Task goal:
For the entries that follow, tally the lines holding the string "doubtful". Give the total and nothing else.
□ □ □ □ □
{"compound": "Mg3ZnO4", "space_group": "Pm-3m", "system": "+3.6% shear strain between [001] and [110]", "method": "DFT-PBE", "lowest optical-branch frequency at the BZ center (negative for an imaginary mode) [cm⁻¹]": 175.5, "mean electronic dielectric constant ε∞": 3.731}
{"compound": "ordered Si0.5Ge0.5", "space_group": "P-3m1", "method": "DFT-HSE06", "calculated minimum direct band gap [eV]": 0.679}
{"compound": "vanadium(IV) selenide", "system": "isolated sheet, biaxially strained in plane by +2%", "method": "DFT-PBE", "lowest optical-branch frequency at the BZ center (negative for an imaginary mode) [cm⁻¹]": 113.1}
{"compound": "Ta2NbMoC4", "space_group": "C2/m", "system": "+1.5% (100) biaxial strain", "method": "revPBE", "electronic density of states near the Fermi level (within about 0.2 eV) [states/eV per atom]": 0.305}
{"compound": "FeCoNi", "space_group": "P3m1", "system": "+3.6% shear strain between [0001] and [1-100]", "method": "DFT-PBE", "magnetic moment per atom [Bohr magnetons per atom]": 1.6, "experiment": "unstrained Fe0.333Co0.333Ni0.333 (alloy, Fm-3m): saturation moment per atom 1.702 μB (5 K, SQUID magnetometry)"}
{"compound": "Ba2TiSnO6", "space_group": "Fm-3m", "system": "at a pressure of 8 GPa", "method": "DFT-PBE", "cell volume per atom [Å³ per atom]": 13}
{"compound": "TiNb3Co4", "space_group": "P4/mmm", "system": "+2% biaxial strain parallel to (001), zero out-of-plane strain", "method": "DFT (LDA)", "calculated band gap [eV]": 0.0}
{"compound": "VAlO3", "space_group": "R32", "method": "DFT-r2SCAN", "electronic density of states near the Fermi level (within about 0.2 eV) [states/eV per atom]": 0.518, "spin polarisation of the electronic states near the Fermi level [%]": 100, "highest spin moment of any atom [Bohr magnetons]": 1.871}
{"compound": "ZrSn3S8", "space_group": "R-3m", "system": "uniaxially strained by -2% along [0001]", "method": "DFT-PBE", "mean transverse strain ε_trans [%]": 0.396}
{"compound": "HfTiO4", "space_group": "P-421m", "system": "+6.75% shear strain between [100] and [001]", "method": "DFT-PBE", "calculated band gap [eV]": 2.3, "experiment": "HfTiO4 (orthorhombic, Pbcn): optical gap 3.42 eV (film, annealed, indirect allowed transition, XPS Hf:Ti 0.38:0.62, optical absorption)"}
{"compound": "ordered KTa0.5Nb0.5S3", "space_group": "Pmm2", "method": "DFT-PBE", "formation energy per atom [eV/atom]": -1.0}
{"compound": "ordered LiTa0.5Nb0.5O3", "space_group": "Fm-3m", "method": "DFT-PBEsol", "lowest optical-branch frequency at the BZ center (negative for an imaginary mode) [cm⁻¹]": -226.2, "mean electronic dielectric constant ε∞": 5.743, "orientationally averaged refractive index in the long-wavelength limit": 2.397, "Δn (ne − no)": 0.000}
{"compound": "indium(II) selenide", "space_group": "I4/mcm", "method": "DFT-r2SCAN", "formation energy per atom [eV/atom]": -0.6, "experiment": "InSe (phase not stated): formation enthalpy -120 kJ/mol"}
{"compound": "YHg", "space_group": "Pm-3m", "method": "DFT-r2SCAN", "electronic density of states near the Fermi level (within about 0.2 eV) [states/eV per atom]": 0.762, "mean Fermi velocity ⟨vF⟩ [10⁵ m/s]": 4.829, "GH [GPa]": 30.62, "Hill-averaged Young's modulus [GPa]": 80.62, "c11 [GPa]": 100.6, "c12 [GPa]": 59.40}
{"compound": "TaNbMoSi6", "space_group": "P2221", "system": "P2221 configuration, 100% heteroatomic pairs", "method": "PET-OMat-S (machine-learned potential)", "B0 [GPa]": 188}
{"compound": "lead(II) telluride", "space_group": "Fm-3m", "method": "DFT-PBEsol", "B0 [GPa]": 46, "experiment": "bulk modulus 40.1 GPa"}
{"compound": "ordered GaTe0.5Se0.5", "space_group": "R3m", "method": "PBE+D3(BJ)", "average nearest-neighbor distance ⟨dNN⟩ [Å]": 2.518, "cell parameter a [Å]": 3.940, "cell length c [Å]": 24.21, "average nearest-neighbor distance at the 4-coordinate Ga site [Å]": 2.552}
{"compound": "Hf2TiNbN4", "space_group": "Cmmm", "method": "DFT-PBEsol", "electronic density of states near the Fermi level (within about 0.2 eV) [states/eV per atom]": 0.400}
{"compound": "zirconium(IV) selenide", "space_group": "P42/nmc", "system": "at a pressure of 2 GPa", "method": "MACE-MPA-0 (machine-learned potential)", "cell volume per atom [Å³ per atom]": 24}
{"compound": "Co3Ag2Cu", "space_group": "P3m1", "method": "DFT-PBE", "formation energy per atom [eV/atom]": 0.3}
{"compound": "Cd3SSe2", "space_group": "I-4m2", "method": "DFT-PBE", "c33 [GPa]": 59.79, "c44 [GPa]": 22.37, "Poisson's ratio from the Hill-averaged bulk and shear moduli": 0.352, "polycrystalline longitudinal sound velocity [km/s]": 3.683, "polycrystalline shear wave velocity [km/s]": 1.759, "Debye temperature ΘD from the average sound velocity [K]": 192.3}
{"compound": "ordered HfSi0.75Ge0.25", "space_group": "Cmmm", "method": "DFT (LDA)", "electronic density of states near the Fermi level (within about 0.2 eV) [states/eV per atom]": 0.423}
{"compound": "stannous oxide", "system": "isolated sheet, uniaxial ε = -3% along the shortest lattice translation", "method": "DFT (LDA)", "E_vac − E_CBM [eV]": 2.7}
{"compound": "ordered Sn0.5Ge0.5Se", "space_group": "Pmn21", "method": "rev-vdW-DF2", "remark": "doubtful", "me* [m0]": 0.22}
{"compound": "Cs2FeGaS4", "space_group": "C2", "system": "-1.5% (001) biaxial strain", "method": "DFT (LDA)", "remark": "doubtful", "me* [m0]": 3.15}
{"compound": "ordered In0.5Ga0.5AlO3", "space_group": "R3", "method": "DFT-PBE", "calculated band gap [eV]": 3.0}
{"compound": "Li2CoCl4", "space_group": "Cmmm", "method": "DFT-r2SCAN", "cell volume per atom [Å³ per atom]": 19}
{"compound": "Hf2SnS6", "system": "isolated sheet, using the Hf2TiS6 cell parameters", "method": "DFT-PBEsol", "average nearest-neighbor distance ⟨dNN⟩ [Å]": 2.494, "out-of-plane distance between the outermost atoms [Å]": 3.239, "average nearest-neighbor distance at the 6-coordinate Sn site [Å]": 2.550}
{"compound": "MgCd2S3", "space_group": "P63mc", "system": "-2% (10-10) biaxial strain", "method": "LAK", "calculated minimum direct band gap [eV]": 2.484}
{"compound": "rock-salt scandium mononitride", "system": "+2.4% biaxial strain parallel to (001), zero out-of-plane strain", "method": "DFT-PBEsol", "average nearest-neighbor distance ⟨dNN⟩ [Å]": 2.236, "shortest Sc–neighbor distance in the first coordination shell [Å]": 2.236, "distance from Sc to its farthest first-shell neighbor [Å]": 2.290}
{"compound": "Al6N5P", "space_group": "P3m1", "system": "+2% (0001) biaxial strain", "method": "DFT-PBEsol", "electronic density of states near the Fermi level (within about 0.4 eV) [states/eV per atom]": 0.049, "average in-plane normal stress (+ tensile, − compressive) [GPa]": 5.791}
{"compound": "Ga2Al2NP3", "space_group": "Pm", "method": "PET-OMAD-S (machine-learned potential)", "formation energy per atom [eV/atom]": -0.4}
□ □ □ □ □
Task result:
2